The Technology
We are developing a platform to enable SW developers to leverage the benefits of heterogeneous distributed compute environments.
qthreads VS. OpenMP
qthreads is a new multithreading development platform to reduce development time, produce superior results and remove guess work. qthreads determines which code can be multithreaded. qthreads requires no insertion of special pragmas. qthreads performs extensive analysis to ensure there is no data movement that causes significant cache thrashing. qthreads reports which code cannot be multithreaded and the reason why. Profiling ensures the code that has been multithreaded will have the biggest impact on performance and power reduction. qthreads ensures single threaded code and multithreaded code produces the exact same result. All qthread code is thread-safe. qthreads works on the same code that can be targeted for FPGA acceleration. OpenMP supports none of the above.
QCC vs. HLS
This is a new platform developed and defined with very specific objectives. It should feel like a SW development platform, reduce development time and support heterogeneous hardware. Multicore execution requires specific knowledge and the limited tools are specific to processors.

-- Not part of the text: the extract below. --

According to transition-state theory on r2SCAN on r2SCAN+rVV10 geometries, one H2O molecule in H12Si108 model of a-Si:H with 10% H (remark: not checked against measurements; a learned potential made the glass; may hold only below about 10^4 Pa; for the intact gas, which may also react with the glass; uncertain by an order of magnitude or more; a real film may be far more permeable; in some cells the gas is partly an ion, which semilocal DFT favours, or a lower path may be missing, or what the saddle joins is unconfirmed, or one of the path's saddles is unconfirmed, so the barrier may be too low) has a median log10 gas permeability over 5 cells (mol·m⁻¹·s⁻¹·Pa⁻¹, dilute limit, 25 °C) of -63.4. At the transition-state theory on r2SCAN+rVV10 level, one Ar atom in AlN (amorphous) (at one cell's bottleneck, centred 1.41 Å from the nearest atom of the undisturbed glass, closest contact Ar to Al 2.11 Å) (remark: not checked against measurements; a learned potential made the glass; bonds of the glass change; one of the path's saddles is unconfirmed, so the barrier may be too low; a lower path may be missing; uncertain by an order of magnitude or more; a real film may be far more permeable) shows a log10(P in mol/m/s/Pa) for the given cell, dilute-gas regime, 25 °C of -126.5, a log10(P in mol/m/s/Pa) for the given cell, dilute-gas regime, 200 °C of -85.1 and a log10(P in mol/m/s/Pa) for the given cell, dilute-gas regime, 400 °C of -64.1. At the transition-state theory on rev-vdW-DF2 on r2SCAN+rVV10 geometries level, one NO molecule in C96H54 model of a-C:H at 36 at% H (remark: not checked against measurements; the glass is a bond-switching model; the search can miss sites where the gas takes an electron or reacts; may hold only below about 10^5 Pa; uncertain by an order of magnitude or more; a real film may be far more permeable; in some cells a lower path may be missing, or the barrier is only a lower bound for its path, or the gas reacts beyond the saddle) shows a median log10 gas permeability over 5 cells (mol·m⁻¹·s⁻¹·Pa⁻¹, dilute limit, 25 °C) of -37.9. According to transition-state theory on r2SCAN+rVV10, one Ne atom in a-SiN:H with 20 at.% H (Si44N62H26 model) (at one cell's bottleneck, in a ring of 9 Si and 9 N atoms, centred 1.43 Å from the nearest atom of the undisturbed glass, closest contact Ne to H 1.96 Å) (remark: not checked against measurements; the glass is a bond-switching model; uncertain by an order of magnitude or more; a real film may be far more permeable) has a log10(P in mol/m/s/Pa) for the given cell, dilute-gas regime, 25 °C of -28.7, a log10(P in mol/m/s/Pa) for the given cell, dilute-gas regime, 200 °C of -23.2 and a log10(P in mol/m/s/Pa) for the given cell, dilute-gas regime, 400 °C of -20.5. At the transition-state theory on r2SCAN+rVV10 level, one H2 molecule in amorphous SiO2 with one OH group per six Si atoms (Si36O75H6 model) (at one cell's bottleneck, in a ring of 11 Si and 11 O atoms, centred 2.32 Å from the nearest atom of the undisturbed glass, closest contact H to O 2.25 Å) (remark: not checked against measurements; the glass is a bond-switching model; uncertain by an order of magnitude or more; a real film may be far more permeable) shows a log10(P in mol/m/s/Pa) for the given cell, dilute-gas regime, 25 °C of -17.7, a log10(P in mol/m/s/Pa) for the given cell, dilute-gas regime, 200 °C of -15.7 and a log10(P in mol/m/s/Pa) for the given cell, dilute-gas regime, 400 °C of -14.7. According to transition-state theory on r2SCAN+rVV10, one H2O molecule in B- and P-doped silica glass with B:P:Si = 3:2:14 (simulated as Si28B6P4O75) (at one cell's bottleneck, in a ring of 5 Si, 1 B, 1 P and 7 O atoms, centred 2.12 Å from the nearest atom of the undisturbed glass, closest contact H to O 1.91 Å) (remark: not checked against measurements; the glass is a bond-switching model; a lower path may be missing; uncertain by an order of magnitude or more; a real film may be far more permeable) has a log10(P in mol/m/s/Pa) for the given cell, dilute-gas regime, 200 °C of -16.3, a log10(P in mol/m/s/Pa) for the given cell, dilute-gas regime, 400 °C of -16.0 and a log10(P in mol/m/s/Pa) for the given cell, dilute-gas regime, 900 °C of -15.6. According to transition-state theory on r2SCAN+rVV10, one H2 molecule in amorphous Al2O3 (at one cell's bottleneck, in a ring of 4 Al and 4 O atoms, centred 1.88 Å from the nearest atom of the undisturbed glass, closest contact H to O 1.99 Å) (remark: not checked against measurements; a learned potential made the glass; uncertain by an order of magnitude or more; a real film may be far more permeable) has a log10(P in mol/m/s/Pa) for the given cell, dilute-gas regime, 25 °C of -50.8, a log10(P in mol/m/s/Pa) for the given cell, dilute-gas regime, 200 °C of -37.1 and a log10(P in mol/m/s/Pa) for the given cell, dilute-gas regime, 400 °C of -30.2. According to transition-state theory on r2SCAN+rVV10, one H2O molecule in amorphous SiBCN (hydrogen content 8 at.%, cell composition Si28B24N54C8H10) (at one cell's bottleneck, centred 1.7 Å from the nearest atom of the undisturbed glass, closest contact O to B 1.63 Å) (remark: not checked against measurements; the glass is a bond-switching model; for the intact gas, which may also react with the glass; the gas only turns or shifts at the saddle; uncertain by an order of magnitude or more; a real film may be far more permeable) has a log10(P in mol/m/s/Pa) for the given cell, dilute-gas regime, 200 °C of -18.8 and a log10(P in mol/m/s/Pa) for the given cell, dilute-gas regime, 400 °C of -17.9. At the transition-state theory on r2SCAN+rVV10 level, one NH3 molecule in amorphous SiO2 of ordinary density, built by bond switching (remark: not checked against measurements; the glass is a bond-switching model; uncertain by an order of magnitude or more; a real film may be far more permeable; in some cells a lower path may be missing) shows a median log10 gas permeability over 5 cells (mol·m⁻¹·s⁻¹·Pa⁻¹, dilute limit, 200 °C) of -20.8, a median log10 gas permeability over 5 cells (mol·m⁻¹·s⁻¹·Pa⁻¹, dilute limit, 400 °C) of -19.2 and a median log10 gas permeability over 5 cells (mol·m⁻¹·s⁻¹·Pa⁻¹, dilute limit, 900 °C) of -17.7. According to transition-state theory on r2SCAN on r2SCAN+rVV10 geometries, one N2 molecule in Si4O5N2 (amorphous) (remark: not checked against measurements; a learned potential made the glass; uncertain by an order of magnitude or more; a real film may be far more permeable) has a median log10 gas permeability over 5 cells (mol·m⁻¹·s⁻¹·Pa⁻¹, dilute limit, 25 °C) of -50.3, a median log10 gas permeability over 5 cells (mol·m⁻¹·s⁻¹·Pa⁻¹, dilute limit, 200 °C) of -37.3, a median log10 gas permeability over 5 cells (mol·m⁻¹·s⁻¹·Pa⁻¹, dilute limit, 400 °C) of -30.7 and a median log10 gas permeability over 5 cells (mol·m⁻¹·s⁻¹·Pa⁻¹, dilute limit, 900 °C) of -23.8. According to transition-state theory on r2SCAN+rVV10, one HF molecule in glassy phosphosilicate network of composition Si32P4O74 with 0.125 P atoms per Si (at one cell's bottleneck, in a ring of 8 Si, 1 P and 9 O atoms, centred 2.24 Å from the nearest atom of the undisturbed glass, closest contact H to O 1.51 Å) (remark: not checked against measurements; the glass is a bond-switching model; may hold only below about 10^-1 Pa; uncertain by an order of magnitude or more; a real film may be far more permeable) has a log10(P in mol/m/s/Pa) for the given cell, dilute-gas regime, 25 °C of -16.2. According to transition-state theory on r2SCAN+rVV10, one N2 molecule in methylated silica glass (SiCOH) with three Si atoms per methyl group (simulation cell Si30C10O55H30) (remark: not checked against measurements; the glass is a bond-switching model; uncertain by an order of magnitude or more; a real film may be far more permeable; in some cells what the saddle joins is unconfirmed, or the top is approximate, as no saddle converged, or the barrier is only a lower bound for its path) has a median log10 gas permeability over 5 cells (mol·m⁻¹·s⁻¹·Pa⁻¹, dilute limit, 25 °C) of -22.3, a median log10 gas permeability over 5 cells (mol·m⁻¹·s⁻¹·Pa⁻¹, dilute limit, 200 °C) of -19.5 and a median log10 gas permeability over 5 cells (mol·m⁻¹·s⁻¹·Pa⁻¹, dilute limit, 400 °C) of -18.0. According to transition-state theory on r2SCAN+rVV10, one Ar atom in amorphous Ta2O5 (at one cell's bottleneck, in a ring of 5 Ta and 5 O atoms, centred 1.35 Å from the nearest atom of the undisturbed glass, closest contact Ar to O 2.48 Å) (remark: not checked against measurements; a learned potential made the glass; bonds of the glass change; uncertain by an order of magnitude or more; a real film may be far more permeable) has a log10(P in mol/m/s/Pa) for the given cell, dilute-gas regime, 25 °C of -74.7, a log10(P in mol/m/s/Pa) for the given cell, dilute-gas regime, 200 °C of -52.4 and a log10(P in mol/m/s/Pa) for the given cell, dilute-gas regime, 400 °C of -41.2. At the transition-state theory on r2SCAN+rVV10 level, one Ar atom in Si30B8O72 glass (a borosilicate with cation ratio B:Si = 4:15) (at one cell's bottleneck, in a ring of 8 Si, 3 B and 11 O atoms, centred 1.92 Å from the nearest atom of the undisturbed glass, closest contact Ar to O 2.67 Å) (remark: not checked against measurements; the glass is a bond-switching model; uncertain by an order of magnitude or more; a real film may be far more permeable) shows a log10(P in mol/m/s/Pa) for the given cell, dilute-gas regime, 200 °C of -23.7, a log10(P in mol/m/s/Pa) for the given cell, dilute-gas regime, 400 °C of -20.8 and a log10(P in mol/m/s/Pa) for the given cell, dilute-gas regime, 900 °C of -17.9. At the transition-state theory on r2SCAN+rVV10 level, one CO molecule in silicon oxycarbide (amorphous, 9 at% C, 0 at% H, model formula Si42C10O64) (at one cell's bottleneck, in a ring of 9 Si and 9 O atoms, centred 2.43 Å from the nearest atom of the undisturbed glass, closest contact C to O 2.55 Å) (remark: not checked against measurements; the glass is a bond-switching model; for the intact gas, which may also react with the glass; uncertain by an order of magnitude or more; a real film may be far more permeable) shows a log10(P in mol/m/s/Pa) for the given cell, dilute-gas regime, 25 °C of -19.6, a log10(P in mol/m/s/Pa) for the given cell, dilute-gas regime, 200 °C of -18.0, a log10(P in mol/m/s/Pa) for the given cell, dilute-gas regime, 400 °C of -17.2 and a log10(P in mol/m/s/Pa) for the given cell, dilute-gas regime, 900 °C of -16.2. At the transition-state theory on r2SCAN+rVV10 level, one H2 molecule in GeS2 (amorphous) (remark: not checked against measurements; a learned potential made the glass; uncertain by an order of magnitude or more; a real film may be far more permeable; in some cells the top is approximate, as no saddle converged, or one of the path's saddles is unconfirmed, so the barrier may be too low) shows a median log10 gas permeability over 5 cells (mol·m⁻¹·s⁻¹·Pa⁻¹, dilute limit, 25 °C) of -17.0, a median log10 gas permeability over 5 cells (mol·m⁻¹·s⁻¹·Pa⁻¹, dilute limit, 200 °C) of -15.3 and a median log10 gas permeability over 5 cells (mol·m⁻¹·s⁻¹·Pa⁻¹, dilute limit, 400 °C) of -14.4.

Companies and pundits suggest HLS was developed to fill this void for FPGAs. In reality, HLS is a higher level of abstraction for HW engineers. It is not a tool for software developers. QCC was specifically developed to streamline acceleration development across heterogeneous hardware in a fashion that meets the needs and knowledge of SW developers.
User Guided Partitioning
The QCC platform will automatically partition functions to different heterogeneous compute engines. The partitioner is optimized to limit the number of channels and data transfer between compute engines. There is no need for the SW developer to write compute engine specific code utilizing an API to initialize and interrogate resources, start and stop functions, transfers data and synchronizes tasks. QCC automatically generates all the infrastructure, communication, data transfer and data referencing code to support partitioned distributed computing. This is done across different processes and processors and FPGAs. Modifications to optimize the application partition are easily accomplished by re-executing the partitioner. No source code modifications are required. Application development is an iterative process. Requiring code changes across the host code and accelerator to optimize the application partition is resource intensive, reduces cycles per day and is error prone. HLS is two development paths which need to be separately developed and modified to change any partition. The modified code no longer matches the original requiring extensive system verification. Poor partitions can result in a magnitude of differences in performance. To reduce development time, enhance performance and increase quality automatic partitioning is a critical capability.
memory
Memory architecture is essential to deliver acceleration. Absence of data and insufficient memory bandwidth will stall compute. To achieve acceleration critical loops must be pipelined (n*c vs n+c). For additional performance pipelined loops are unrolled. Fully pipelined loops means all operations are executing in parallel. This creates a lot of demand on the memory subsystem. Unrolling further challenges the memory sub-system. The memory sub-system is far more complex than a multi-level cache for processors. The CacheQ Virtual Machine is tightly integrated with a proprietary multi ported arbitrated cached memory structure. Data transfer, data access and the memory subsystem just work. SW developers writing code for a processor do not design their own cache. Beyond the hardware architecture certain SW capabilities must also exist. SW developers want to use malloc. They want extensive pointer support. They want memory shared between host and accelerators. All of this is part of the CacheQ solution. HLS puts an insurmountable burden on the SW developer. Re-writing code to remove malloc is time consuming, error prone and will deliver sub-optimal results. Creating an application specific and fully predictable memory controller is well beyond the timeline required for application development.
Limited Variables
The CacheQ development platform includes many critical capabilities required by the SW developer to develop and deliver application acceleration. Code is partitioned, loops are pipelined, loops are unrolled, there is an optimized configurable memory subsystem, malloc just works, there are optimization tools and dataflow, which is a concept understood by SW developers. The SW developer is focused on the application and application optimization. There is too much to digest with HLS. The developer must deal with separate programs, manual partitioning, extensive code modification, multiple simultaneous variables to optimize (memory structure, initiation interval, data movement, code modifications, …), timing simulations, host to FPGA data transfer, array structures to name a few. CacheQ provides the foundation. The SW developer builds upon the foundation.